Three months ago, we changed the process for the HTML Standard to encourage writing tests and filing browser bugs for normative changes. (Normative means that implementations are affected.) This was the first step on a path towards improving interoperability and shortening the feedback cycle, and it has thus far exceeded our own expectations:
- “Tests and bugs speed up the turnaround time a lot. Without this it could go years before a browser vendor picked up or objected to a change (even if someone from that browser had given an a-OK for the change). Now some changes have patches in browsers before the change has landed in the spec.”
- “Writing tests also increases the quality of the spec, since problems become clear in the tests. It also seems reasonable to assume that the tests help getting interoperable implementations, which is the goal of the spec.”
- “I feel much more sure that when I make a spec change, I am doing all I can to get it implemented everywhere, in precisely the manner I intended.”
As an example, see Remove "compatibility caseless" matching where 3 of the 4 browser bugs are now fixed, or Add <script nomodule> to prevent script evaluation where all vendors have indicated support, and WebKit has a patch to implement the proposed feature and are contributing their tests to web-platform-tests—even before the standard’s pull request has landed.

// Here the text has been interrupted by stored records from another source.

First-principles data

Formula; Space group; System; Method; Remark; Result
AuGaTe2; I-42d; interstitial H; r2SCAN+rVV10; in a cell of 8 atoms, may include the filling of a band; binding energy of a single interstitial H atom -1.06 eV
C2MoTi; P63/mmc, No. 194; H_i; r²SCAN; -; "binding energy of a single interstitial H atom -1.33 eV; relaxation volume of one H interstitial 2.3 Å3; change in the cell's net magnetic moment due to a single hydrogen interstitial 0.00 μ_B"
oP10-B4Cr; -; H_i; r²SCAN; -; "binding energy of a single interstitial H atom -1.73 eV; relaxation volume of one H interstitial 2.5 Å3; change in the cell's net magnetic moment due to a single hydrogen interstitial 0.00 μ_B"
BeCu; Pm-3m, No. 221; H_i; r²SCAN; -; "binding energy of a single interstitial H atom -0.98 eV; relaxation volume of one H interstitial 3.3 Å3; change in the cell's net magnetic moment due to a single hydrogen interstitial 0.00 μ_B"
C2HfW; P63/mmc, No. 194; H_i; r²SCAN; -; "binding energy of a single interstitial H atom -1.86 eV; relaxation volume of one H interstitial 2.3 Å3; change in the cell's net magnetic moment due to a single hydrogen interstitial 0.00 μ_B"
Mo3Si8Ta; P4/mmm, No. 123; H_i; r²SCAN; -; "binding energy of a single interstitial H atom -0.82 eV; relaxation volume of one H interstitial 2.5 Å3; change in the cell's net magnetic moment due to a single hydrogen interstitial 0.00 μ_B"
Ir3P2SiZr3; Pnma, No. 62; H_i; r²SCAN; -; "binding energy of a single interstitial H atom -0.13 eV; relaxation volume of one H interstitial 1.6 Å3; change in the cell's net magnetic moment due to a single hydrogen interstitial 0.00 μ_B"
N7Ta6W; P-6, No. 174; H_i; r²SCAN; -; "binding energy of a single interstitial H atom -1.54 eV; relaxation volume of one H interstitial 2.8 Å3; change in the cell's net magnetic moment due to a single hydrogen interstitial 0.00 μ_B"
Al3CoNi2Si4; I4/mmm, No. 139; H_i; r²SCAN; in a cell of 20 atoms; "binding energy of a single interstitial H atom -0.71 eV; relaxation volume of one H interstitial 3.3 Å3"
AlBe3N3; P63/mmc, No. 194; H_i; r²SCAN; -; binding energy of a single interstitial H atom -3.63 eV
IrRu3Se2Te6; R-3, No. 148; H_i; r²SCAN; -; "binding energy of a single interstitial H atom -0.29 eV; relaxation volume of one H interstitial 4.9 Å3; change in the cell's net magnetic moment due to a single hydrogen interstitial 0.00 μ_B"
Zr2Ni2InSb; P-4m2; interstitial H; LDA; -; "binding energy of a single interstitial H atom 0.08 eV; relaxation volume of one H interstitial 2.3 Å3; change in the cell's net magnetic moment due to a single hydrogen interstitial 0.00 μ_B"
| Formula | Space group | Functional | Volume [Å³ per atom] |
|---|---|---|---|
| Ti-Mo-Cu compound Ti6MoCu | Pmmm, #47 | r2SCAN meta-GGA | 16.1 |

Calculated properties

## trigonal Ba7Al13 (No. 164), r2SCAN structure
HSE06 hybrid DFT results
mean Fermi velocity: 6.64 ×10⁵ m/s

## orthorhombic MgGa2 (No. 55), r2SCAN structure, axes c < a < b
DFT (PBEsol) results
mean Fermi velocity: 8.11 ×10⁵ m/s

## kingstonite (Rh3S4) (C2/m), r2SCAN structure, axes c < a < b
DFT (PBEsol) results
mean Fermi velocity: 2.50 ×10⁵ m/s

## rammelsbergite (nickel diarsenide) (No. 58), r2SCAN structure, axes c < a < b
HSE06 hybrid DFT results
mean Fermi velocity: 6.80 ×10⁵ m/s

## orthorhombic La3Ru8B6 (No. 69), r2SCAN structure, axes a < b < c
LAK results
mean Fermi velocity: 2.86 ×10⁵ m/s

## TiCr2 (Fd-3m), r2SCAN structure
HSE06 hybrid DFT results
mean Fermi velocity: 6.13 ×10⁵ m/s

## hexagonal Zr3O (No. 182), r2SCAN structure
LAK results
mean Fermi velocity: 2.76 ×10⁵ m/s

## orthorhombic Rb2Au3 (No. 71), r2SCAN structure, axes a < b < c
LAK results
mean Fermi velocity: 10.2 ×10⁵ m/s

## tetragonal Y2BiO2 (No. 139), r2SCAN structure
r2SCAN meta-GGA results
mean Fermi velocity: 12.4 ×10⁵ m/s

## orthorhombic Zr3Rh5 (No. 63), r2SCAN structure, axes b < c < a
r2SCAN meta-GGA results
mean Fermi velocity: 3.93 ×10⁵ m/s

## tetragonal SrPd2P2 (No. 139), r2SCAN structure
r2SCAN meta-GGA results
mean Fermi velocity: 6.88 ×10⁵ m/s

## hexagonal LaRh3Si2 (No. 191), r2SCAN structure
DFT (PBEsol) results
mean Fermi velocity: 7.81 ×10⁵ m/s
LiCuS (F-43m, No. 216); DFT-PBE; ρ_calc: 3.94 g/cc; E_compound − E_competing phases: 25 meV per atom; cohesion energy: 3.46 eV/atom
Gd2LuGaO6 (Cmc21); DFT-r2SCAN; ρ_calc: 8.12 g/cc; E_compound − E_competing phases: 18 meV per atom; cohesion energy: 6.59 eV/atom
Li2CuMn3N3 (Pmmn, No. 59); DFT-r2SCAN; ρ_calc: 4.78 g/cc; E_compound − E_competing phases: 173 meV per atom; cohesion energy: 3.84 eV/atom; density of states at the Fermi level: 0.21 per eV per atom
potassium iron disulfide (KFeS2) (C2, No. 5); DFT-r2SCAN; ρ_calc: 2.51 g/cc; E_compound − E_competing phases: 125 meV per atom; cohesion energy: 3.77 eV/atom [lab value: KFeS2 (C2/c): density = 2.563 g/cm³]
PH4Br (P4/nmm); r2SCAN+D4; ρ_calc: 2.48 g/cc; E_compound − E_competing phases: -120 meV per atom [lab value: density = 2.38 g/cm³]
ordered Hf0.5Zr0.5N (P63/mmc, No. 194); DFT-r2SCAN; ρ_calc: 10.45 g/cc; cohesion energy: 7.32 eV/atom; density of states at the Fermi level: 0.147 per eV per atom
ordered PbZr0.5Ti0.5O3 (R3, No. 146); r2SCAN+rVV10; ρ_calc: 8.11 g/cc; E_compound − E_competing phases: 24 meV per atom; cohesion energy: 6.09 eV/atom
LiGeBO4 (I-4); DFT-r2SCAN; ρ_calc: 3.66 g/cc; E_compound − E_competing phases: -10 meV per atom; cohesion energy: 5.51 eV/atom
ordered Cs0.5Rb0.5SrF3 (R32, No. 155); DFT-r2SCAN; ρ_calc: 4.04 g/cc; E_compound − E_competing phases: 34 meV per atom; cohesion energy: 4.68 eV/atom
ZrBe2 (P42/mmc, No. 131); DFT-r2SCAN; ρ_calc: 4.41 g/cc; cohesion energy: 4.57 eV/atom; density of states at the Fermi level: 0.83 per eV per atom [lab value: ZrBe2 (P6/mmm): density = 4.429 g/cm³ (X-ray density)]
Ba3Re2O9 (R-3m, No. 166); DFT-PBE; ρ_calc: 7.71 g/cc; E_compound − E_competing phases: -7 meV per atom; cohesion energy: 5.82 eV/atom; density of states at the Fermi level: 0.40 per eV per atom
Cs2LiVCl6 (P-3m1); r2SCAN+U+rVV10; ρ_calc: 3.37 g/cc; E_compound − E_competing phases: -41 meV per atom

Simulation summary

Compound; System; Functional; Remark; +1/0 CTL referenced to the VBM of amorphous Si3N4 [eV]
an N vacancy near the interface of SiO2 on Si3N4; 5.0 Å into the amorphous Si3N4 from interface 2, at a site bonded to 3 Si; r²SCAN; "one site in one model; a metastable level in HSE06; the same calculation in HSE06 missed its lab check"; 1.24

First-principles data

TiAl3 in No. 139, interstitial boron atom (B_i), energetically most favorable site, B supplied by B2H6 precursor, H2 given off by r2SCAN+rVV10 on rescaled r2SCAN geometries (remark: not checked against measurements) => solution energy (without zero-point energy) 0.96 eV, solution energy (with zero-point energy from r2SCAN) 0.61 eV
extra iridium atom in fluorosilicate glass (SiOF) with F content of 7%, q = +3, midgap Fermi level, mean over the most stable site in each supercell by PBEsol on r2SCAN geometries (remark: not checked against measurements; the glass is a bond-switching model) => solution energy (against bulk Ir) 12.03 eV, solution energy (against a free Ir atom) 3.65 eV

Simulation summary

TaMo<sub>8</sub> (I4/mmm, no. 139) | r²SCAN | crystal density: 10.99 g/cm3 | ⟨d<sub>NN</sub>⟩: 2.721 Å | a-axis lattice constant: 9.509 Å | unit-cell parameter c: 3.169 Å | average distance between Mo and its 8 nearest neighbours: 2.742 Å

Cr₄WNb₅ (P4/mmm) by DFT-PBEsol → bulk modulus B0 226 GPa
Pt2Pd3Cu (P4/mmm) by EAM (force field) → bulk modulus B0 200 GPa
Ir₂VTa (I4mm) by SevenNet-l3i5 (machine-learned potential) → bulk modulus B0 269 GPa
Al₂GaNi₄Y (R-3m) by DFT-PBEsol → bulk modulus B0 128 GPa
VS₂ (vanadium disulfide) (Pa-3) by DFT (LDA) (remark: doubtful: this method may have relaxed the cell to another structure than the given one) → bulk modulus B0 136 GPa
TiV5W2 (I4/mmm) by DFT-PBEsol → bulk modulus B0 214 GPa
ZnNi₂Ti (P4/mmm) by DFT (LDA) → bulk modulus B0 201 GPa
AlAuSc₂ (P4/mmm) by PET-MAD-S 1.6 (machine-learned potential) → bulk modulus B0 87 GPa
Kr (krypton) (P6₃/mmc) by vdW-DF3-opt1 → bulk modulus B0 5 GPa [expt.: Kr (fcc, Fm-3m): bulk modulus = 3.5 GPa (0 K, adiabatic)]
Ti3NbRu3Co (P4mm) by MACE-MPA-0 (machine-learned potential) → bulk modulus B0 212 GPa
InGa6Sb3As4 (R3m) by SevenNet-l3i5 (machine-learned potential) → bulk modulus B0 46 GPa
Al₃Ni₂ (P-3m1), fixed Rh₂Al₃ cell by PET-OMat-S (machine-learned potential) → bulk modulus B0 73 GPa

According to r2SCAN+rVV10 with HSE06 band edges, the InS(101)/6H SiC(0001)A heterojunction, fit 2 has an E_v(film) - E_v(substrate) of -0.0386 eV and an E_c(film) - E_c(substrate) of -1.07 eV.

According to r2SCAN+rVV10 with HSE06 band edges, the Cu2ZnSiS4(110)/AlN(10-10) heterojunction has an E_v(film) - E_v(substrate) of 1.13 eV and an E_c(film) - E_c(substrate) of -1.82 eV.

At the r2SCAN+rVV10 with HSE06 band edges level, the AgSbF6(110)/hexagonal Si3N4(10-10) heterojunction shows an E_v(film) - E_v(substrate) of -0.642 eV and an E_c(film) - E_c(substrate) of -3.10 eV.

According to r2SCAN+rVV10 with HSE06 band edges, the BaSrTi2O6(110) [perovskite (100)]/SrTiO3(100) heterojunction has an E_v(film) - E_v(substrate) of 0.134 eV and an E_c(film) - E_c(substrate) of 0.104 eV.

At the r2SCAN+rVV10 with HSE06 band edges level, the CaIn2P2(0001)/InP(111)B heterojunction, fit 2 shows an E_v(film) - E_v(substrate) of 0.590 eV and an E_c(film) - E_c(substrate) of 0.349 eV.

At the r2SCAN+rVV10 with HSE06 band edges level, the RbI(100)/NaBr(100) heterojunction shows an E_v(film) - E_v(substrate) of 0.650 eV and an E_c(film) - E_c(substrate) of -0.0819 eV.

At the r2SCAN+rVV10 with HSE06 band edges level, the KZnF3(100)/trigonal La2O3(0001) heterojunction shows an E_v(film) - E_v(substrate) of -2.17 eV and an E_c(film) - E_c(substrate) of -1.07 eV.

At the r2SCAN+rVV10 with HSE06 band edges level, the ScTaO4(110)/MgTiO3(10-14) heterojunction shows an E_v(film) - E_v(substrate) of 0.789 eV and an E_c(film) - E_c(substrate) of 1.32 eV.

DFT results

We ran HSE06 on the (001) surface of Rh2Ni3 (Immm) (12.8 Å film) and found that its net moment is 1.07 μB/atom.
When the (100) surface plane of SrCrMn2F8 (#65) (10.5 Å film) is calculated with PBEsol (remark: not the ground state), the net moment is 1.17 μB/atom.
We ran PBEsol on the (11-20) surface plane of Co2NiCu3 (#156) (7.4 Å film) and found that its net moment is 0.66 μB/atom.
When a two-dimensional crystal of Hf2VTe6 (#12) (1 layer) is calculated with PBEsol, the net moment is 0.18 μB/atom.
We ran r2SCAN+rVV10 on a sheet of Fe2Te (P-3m1) (2 layers) and found that its net moment is 1.94 μB/atom.
We ran PBEsol on the (010) surface plane of Co3Si (#63) (7.3 Å film) and found that its net moment is 0.85 μB/atom.
We ran PBEsol on a (110) thin film of La3PdZn (about 10 Å thick (on the ordered crystal's own axes), with Nd for the outermost La) and found that its net moment is 0.43 μB/atom.
When MnC2O6 (#148) is calculated with rVV10, the net moment is 0.33 μB/atom.
We ran r2SCAN+D3(BJ) on a sheet of VTeSe4 (C2/m) (4 layers) and found that its net moment is 0.18 μB/atom.
When LaPt2Ni3 (#191) is calculated with PBEsol, the net moment is 0.13 μB/atom.
We ran r2SCAN on Co2Ag (P-3m1) and found that its net moment is 1.23 μB/atom.
We ran HSE06 on La2Fe3 (P-3m1) and found that its net moment is 1.05 μB/atom.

DFT results

| Formula | Symmetry | measured | Method | Total magnetic moment per atom [μ_B/atom] |
|---|---|---|---|---|
| O3 V2 | C2/c, #15 | - | r2SCANh | 0.00 |
| Ga1 H5 Na2 | I4₁/amd, #141 | - | r2SCAN | 0.00 |
| V2PtC | P63/mmc | - | r2SCAN | 0.00 |
| Ba1 Na1 Nb2 O6 | P4/mmm, #123 | - | r2SCAN | 0.00 |
| Ag2 Hg1 Se4 Si1 | I-42m, #121 | - | r2SCAN | 0.00 |
| Fe9 Ge2 Zn1 | I4/mmm, #139 | - | r2SCAN | 1.91 |
| B2 Cr5 P1 | I4/mcm, #140 | - | PBEsol | 0.00 |
| O1 Si1 Zr3 | Cmcm, #63 | - | r2SCAN | 0.00 |
| B1 Be2 F1 O3 | R-3c, #167 | - | r2SCAN | 0.00 |
| As2 Cu4 K1 | R-3m, #166 | - | r2SCAN | 0.00 |
| Al2 Cd3 O12 Si3 | Ia-3d, #230 | - | PBE0 | 0.00 |
| Fe3 Pb2 | R-3m, #166 | - | r2SCAN | 1.56 |
| C3 Ta2 Zr1 | P-3m1, #164 | - | r2SCAN | 0.00 |
| Cs3 F6 Y1 | I4/mmm, #139 | - | r2SCAN | 0.00 |
| SrMg2H6 | P4/mmm | - | r2SCAN+rVV10 | 0.00 |
| Br2 Te2 Th1 | C2/m, #12 | - | r2SCAN+rVV10 | 0.00 |
| Cu2ZnSiTeS3 | P1 | - | r2SCAN+rVV10 | 0.00 |
| Ca1 Ge1 O5 Ti1 | C2/c, #15 | - | r2SCAN | 0.00 |
| TiSn2O4 | P42/mbc | - | HSE06 | 0.00 |
| Ca2Pt2Ge | Fdd2 | - | r2SCAN | 0.00 |
| Hg2CdSe2S | Cmc21 | - | r2SCAN+rVV10 | 0.00 |
| O6 Ti1 V2 | P4₂/mnm, #136 | - | HSE06 | 0.22 |
| Li1 O6 P2 Rb1 | Fdd2, #43 | - | r2SCAN | 0.00 |
| Lu6 Mn23 | Fm-3m, #225 | saturation moment per atom 0.317 μB (spontaneous magnetization) | r2SCAN | 1.19 |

DFT results

r²SCAN+D4 run on C₈H₈N₁₈O₈ in P1̄, (001) in-plane biaxial strain of +1% finished: mean atomic volume = 10.2 Å³ per atom [measured: unstrained C8H8N18O8 (P-1): volume = 10.31 Å³/atom (85 K, diffraction)]
HSE run on SrAg₂SeTe in P3m1, (101̄0) in-plane biaxial strain of -3% finished: mean atomic volume = 26.4 Å³ per atom
r²SCAN run on intermetallic TiMoCo₆ in P6̄m2, (0001) in-plane biaxial strain of -3% finished: lattice parameter along the a axis = 4.887 Å, lattice parameter c = 4.126 Å, density ρ = 9.677 g/cm3, average nearest-neighbour interatomic distance = 2.378 Å, minimum first-shell coordination distance d_min of Mo = 2.444 Å, maximum first-shell bond length around molybdenum = 2.525 Å
revTPSS run on intermetallic MgTiNi₄ in F4̄3m finished: mean atomic volume = 12.3 Å³ per atom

Note in particular that this has not amounted to WHATWG maintainers writing all new tests. Rather, we are a community of maintainers, implementers and other contributors, where tests can be written to investigate current behavior before even discussing a change to the standard, or where the most eager implementer writes tests alongside the implementation.
We have been using this process successfully for other WHATWG standards too, such as Fetch, URL, and Streams. And today, we are elevating this process to all WHATWG standards, as now documented in the WHATWG contributor guidelines.